> _Instructions for the task_:
The answer is to be the full listing, unchanged in every line.

> _Given information_:
+===+

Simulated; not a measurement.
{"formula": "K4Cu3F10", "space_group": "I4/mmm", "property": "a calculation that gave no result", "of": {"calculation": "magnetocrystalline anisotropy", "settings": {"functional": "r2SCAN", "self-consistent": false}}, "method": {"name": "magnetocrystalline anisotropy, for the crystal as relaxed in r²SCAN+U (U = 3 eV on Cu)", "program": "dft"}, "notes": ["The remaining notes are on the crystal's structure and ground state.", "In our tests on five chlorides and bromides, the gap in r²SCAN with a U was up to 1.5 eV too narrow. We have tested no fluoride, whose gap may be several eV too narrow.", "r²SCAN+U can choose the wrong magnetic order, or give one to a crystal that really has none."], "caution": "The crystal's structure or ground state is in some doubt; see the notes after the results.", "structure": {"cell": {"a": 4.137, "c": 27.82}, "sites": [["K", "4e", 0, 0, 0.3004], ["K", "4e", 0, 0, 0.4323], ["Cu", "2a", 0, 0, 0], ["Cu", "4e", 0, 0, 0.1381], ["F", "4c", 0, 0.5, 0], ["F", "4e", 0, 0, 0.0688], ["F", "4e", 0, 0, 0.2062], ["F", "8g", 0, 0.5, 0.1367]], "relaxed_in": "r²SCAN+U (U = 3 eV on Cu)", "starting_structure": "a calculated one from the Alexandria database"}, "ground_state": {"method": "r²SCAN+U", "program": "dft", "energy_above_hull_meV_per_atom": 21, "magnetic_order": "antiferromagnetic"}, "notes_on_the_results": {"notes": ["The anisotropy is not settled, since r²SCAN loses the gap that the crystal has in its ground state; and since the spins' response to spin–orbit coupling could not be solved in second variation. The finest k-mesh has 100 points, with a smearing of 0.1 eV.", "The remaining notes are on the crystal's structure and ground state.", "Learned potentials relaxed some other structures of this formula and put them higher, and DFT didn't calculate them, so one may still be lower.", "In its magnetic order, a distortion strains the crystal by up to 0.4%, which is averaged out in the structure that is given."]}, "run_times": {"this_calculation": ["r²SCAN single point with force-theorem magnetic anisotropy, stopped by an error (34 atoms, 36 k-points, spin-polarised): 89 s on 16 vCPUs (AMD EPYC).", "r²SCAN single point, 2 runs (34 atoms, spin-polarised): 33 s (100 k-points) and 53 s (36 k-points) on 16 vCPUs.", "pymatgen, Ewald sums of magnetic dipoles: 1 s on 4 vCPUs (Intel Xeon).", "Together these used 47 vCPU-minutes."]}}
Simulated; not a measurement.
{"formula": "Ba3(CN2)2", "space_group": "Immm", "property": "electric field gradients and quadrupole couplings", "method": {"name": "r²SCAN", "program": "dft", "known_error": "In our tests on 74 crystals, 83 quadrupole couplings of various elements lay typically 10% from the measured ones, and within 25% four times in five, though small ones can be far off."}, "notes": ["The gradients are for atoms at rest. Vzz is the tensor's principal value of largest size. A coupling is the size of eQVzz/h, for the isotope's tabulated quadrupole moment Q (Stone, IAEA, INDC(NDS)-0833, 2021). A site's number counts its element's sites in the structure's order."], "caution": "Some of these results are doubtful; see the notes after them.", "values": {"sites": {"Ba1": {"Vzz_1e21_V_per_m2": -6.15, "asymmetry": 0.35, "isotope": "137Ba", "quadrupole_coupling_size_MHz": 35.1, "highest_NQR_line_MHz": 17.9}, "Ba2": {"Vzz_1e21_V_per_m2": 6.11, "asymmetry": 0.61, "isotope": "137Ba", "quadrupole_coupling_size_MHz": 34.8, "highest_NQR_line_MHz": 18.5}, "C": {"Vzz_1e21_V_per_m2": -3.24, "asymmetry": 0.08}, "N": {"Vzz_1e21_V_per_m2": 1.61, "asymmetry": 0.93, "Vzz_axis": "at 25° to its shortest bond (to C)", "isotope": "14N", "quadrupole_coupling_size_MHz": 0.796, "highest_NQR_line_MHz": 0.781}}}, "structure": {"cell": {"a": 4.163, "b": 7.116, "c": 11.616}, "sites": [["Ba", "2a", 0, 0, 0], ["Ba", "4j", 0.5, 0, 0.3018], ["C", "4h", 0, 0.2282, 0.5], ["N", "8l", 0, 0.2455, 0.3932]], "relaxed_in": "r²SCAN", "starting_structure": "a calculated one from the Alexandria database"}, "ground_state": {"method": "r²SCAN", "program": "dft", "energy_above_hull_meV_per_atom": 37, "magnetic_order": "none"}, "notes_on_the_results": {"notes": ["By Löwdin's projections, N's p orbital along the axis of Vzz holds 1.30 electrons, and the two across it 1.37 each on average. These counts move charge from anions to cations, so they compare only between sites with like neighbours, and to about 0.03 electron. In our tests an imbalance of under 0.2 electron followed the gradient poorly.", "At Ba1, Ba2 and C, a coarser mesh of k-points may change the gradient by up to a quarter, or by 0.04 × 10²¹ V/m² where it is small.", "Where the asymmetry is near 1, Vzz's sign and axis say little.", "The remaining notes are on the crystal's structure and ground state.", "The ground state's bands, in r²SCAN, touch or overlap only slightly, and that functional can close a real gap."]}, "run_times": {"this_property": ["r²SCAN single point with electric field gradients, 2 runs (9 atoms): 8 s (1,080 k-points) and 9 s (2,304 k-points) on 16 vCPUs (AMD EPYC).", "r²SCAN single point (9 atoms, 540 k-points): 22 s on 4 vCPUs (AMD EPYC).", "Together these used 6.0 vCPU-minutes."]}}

+===+

> _Final answer_:
Simulated; not a measurement.
{"formula": "K4Cu3F10", "space_group": "I4/mmm", "property": "a calculation that gave no result", "of": {"calculation": "magnetocrystalline anisotropy", "settings": {"functional": "r2SCAN", "self-consistent": false}}, "method": {"name": "magnetocrystalline anisotropy, for the crystal as relaxed in r²SCAN+U (U = 3 eV on Cu)", "program": "dft"}, "notes": ["The remaining notes are on the crystal's structure and ground state.", "In our tests on five chlorides and bromides, the gap in r²SCAN with a U was up to 1.5 eV too narrow. We have tested no fluoride, whose gap may be several eV too narrow.", "r²SCAN+U can choose the wrong magnetic order, or give one to a crystal that really has none."], "caution": "The crystal's structure or ground state is in some doubt; see the notes after the results.", "structure": {"cell": {"a": 4.137, "c": 27.82}, "sites": [["K", "4e", 0, 0, 0.3004], ["K", "4e", 0, 0, 0.4323], ["Cu", "2a", 0, 0, 0], ["Cu", "4e", 0, 0, 0.1381], ["F", "4c", 0, 0.5, 0], ["F", "4e", 0, 0, 0.0688], ["F", "4e", 0, 0, 0.2062], ["F", "8g", 0, 0.5, 0.1367]], "relaxed_in": "r²SCAN+U (U = 3 eV on Cu)", "starting_structure": "a calculated one from the Alexandria database"}, "ground_state": {"method": "r²SCAN+U", "program": "dft", "energy_above_hull_meV_per_atom": 21, "magnetic_order": "antiferromagnetic"}, "notes_on_the_results": {"notes": ["The anisotropy is not settled, since r²SCAN loses the gap that the crystal has in its ground state; and since the spins' response to spin–orbit coupling could not be solved in second variation. The finest k-mesh has 100 points, with a smearing of 0.1 eV.", "The remaining notes are on the crystal's structure and ground state.", "Learned potentials relaxed some other structures of this formula and put them higher, and DFT didn't calculate them, so one may still be lower.", "In its magnetic order, a distortion strains the crystal by up to 0.4%, which is averaged out in the structure that is given."]}, "run_times": {"this_calculation": ["r²SCAN single point with force-theorem magnetic anisotropy, stopped by an error (34 atoms, 36 k-points, spin-polarised): 89 s on 16 vCPUs (AMD EPYC).", "r²SCAN single point, 2 runs (34 atoms, spin-polarised): 33 s (100 k-points) and 53 s (36 k-points) on 16 vCPUs.", "pymatgen, Ewald sums of magnetic dipoles: 1 s on 4 vCPUs (Intel Xeon).", "Together these used 47 vCPU-minutes."]}}
Simulated; not a measurement.
{"formula": "Ba3(CN2)2", "space_group": "Immm", "property": "electric field gradients and quadrupole couplings", "method": {"name": "r²SCAN", "program": "dft", "known_error": "In our tests on 74 crystals, 83 quadrupole couplings of various elements lay typically 10% from the measured ones, and within 25% four times in five, though small ones can be far off."}, "notes": ["The gradients are for atoms at rest. Vzz is the tensor's principal value of largest size. A coupling is the size of eQVzz/h, for the isotope's tabulated quadrupole moment Q (Stone, IAEA, INDC(NDS)-0833, 2021). A site's number counts its element's sites in the structure's order."], "caution": "Some of these results are doubtful; see the notes after them.", "values": {"sites": {"Ba1": {"Vzz_1e21_V_per_m2": -6.15, "asymmetry": 0.35, "isotope": "137Ba", "quadrupole_coupling_size_MHz": 35.1, "highest_NQR_line_MHz": 17.9}, "Ba2": {"Vzz_1e21_V_per_m2": 6.11, "asymmetry": 0.61, "isotope": "137Ba", "quadrupole_coupling_size_MHz": 34.8, "highest_NQR_line_MHz": 18.5}, "C": {"Vzz_1e21_V_per_m2": -3.24, "asymmetry": 0.08}, "N": {"Vzz_1e21_V_per_m2": 1.61, "asymmetry": 0.93, "Vzz_axis": "at 25° to its shortest bond (to C)", "isotope": "14N", "quadrupole_coupling_size_MHz": 0.796, "highest_NQR_line_MHz": 0.781}}}, "structure": {"cell": {"a": 4.163, "b": 7.116, "c": 11.616}, "sites": [["Ba", "2a", 0, 0, 0], ["Ba", "4j", 0.5, 0, 0.3018], ["C", "4h", 0, 0.2282, 0.5], ["N", "8l", 0, 0.2455, 0.3932]], "relaxed_in": "r²SCAN", "starting_structure": "a calculated one from the Alexandria database"}, "ground_state": {"method": "r²SCAN", "program": "dft", "energy_above_hull_meV_per_atom": 37, "magnetic_order": "none"}, "notes_on_the_results": {"notes": ["By Löwdin's projections, N's p orbital along the axis of Vzz holds 1.30 electrons, and the two across it 1.37 each on average. These counts move charge from anions to cations, so they compare only between sites with like neighbours, and to about 0.03 electron. In our tests an imbalance of under 0.2 electron followed the gradient poorly.", "At Ba1, Ba2 and C, a coarser mesh of k-points may change the gradient by up to a quarter, or by 0.04 × 10²¹ V/m² where it is small.", "Where the asymmetry is near 1, Vzz's sign and axis say little.", "The remaining notes are on the crystal's structure and ground state.", "The ground state's bands, in r²SCAN, touch or overlap only slightly, and that functional can close a real gap."]}, "run_times": {"this_property": ["r²SCAN single point with electric field gradients, 2 runs (9 atoms): 8 s (1,080 k-points) and 9 s (2,304 k-points) on 16 vCPUs (AMD EPYC).", "r²SCAN single point (9 atoms, 540 k-points): 22 s on 4 vCPUs (AMD EPYC).", "Together these used 6.0 vCPU-minutes."]}}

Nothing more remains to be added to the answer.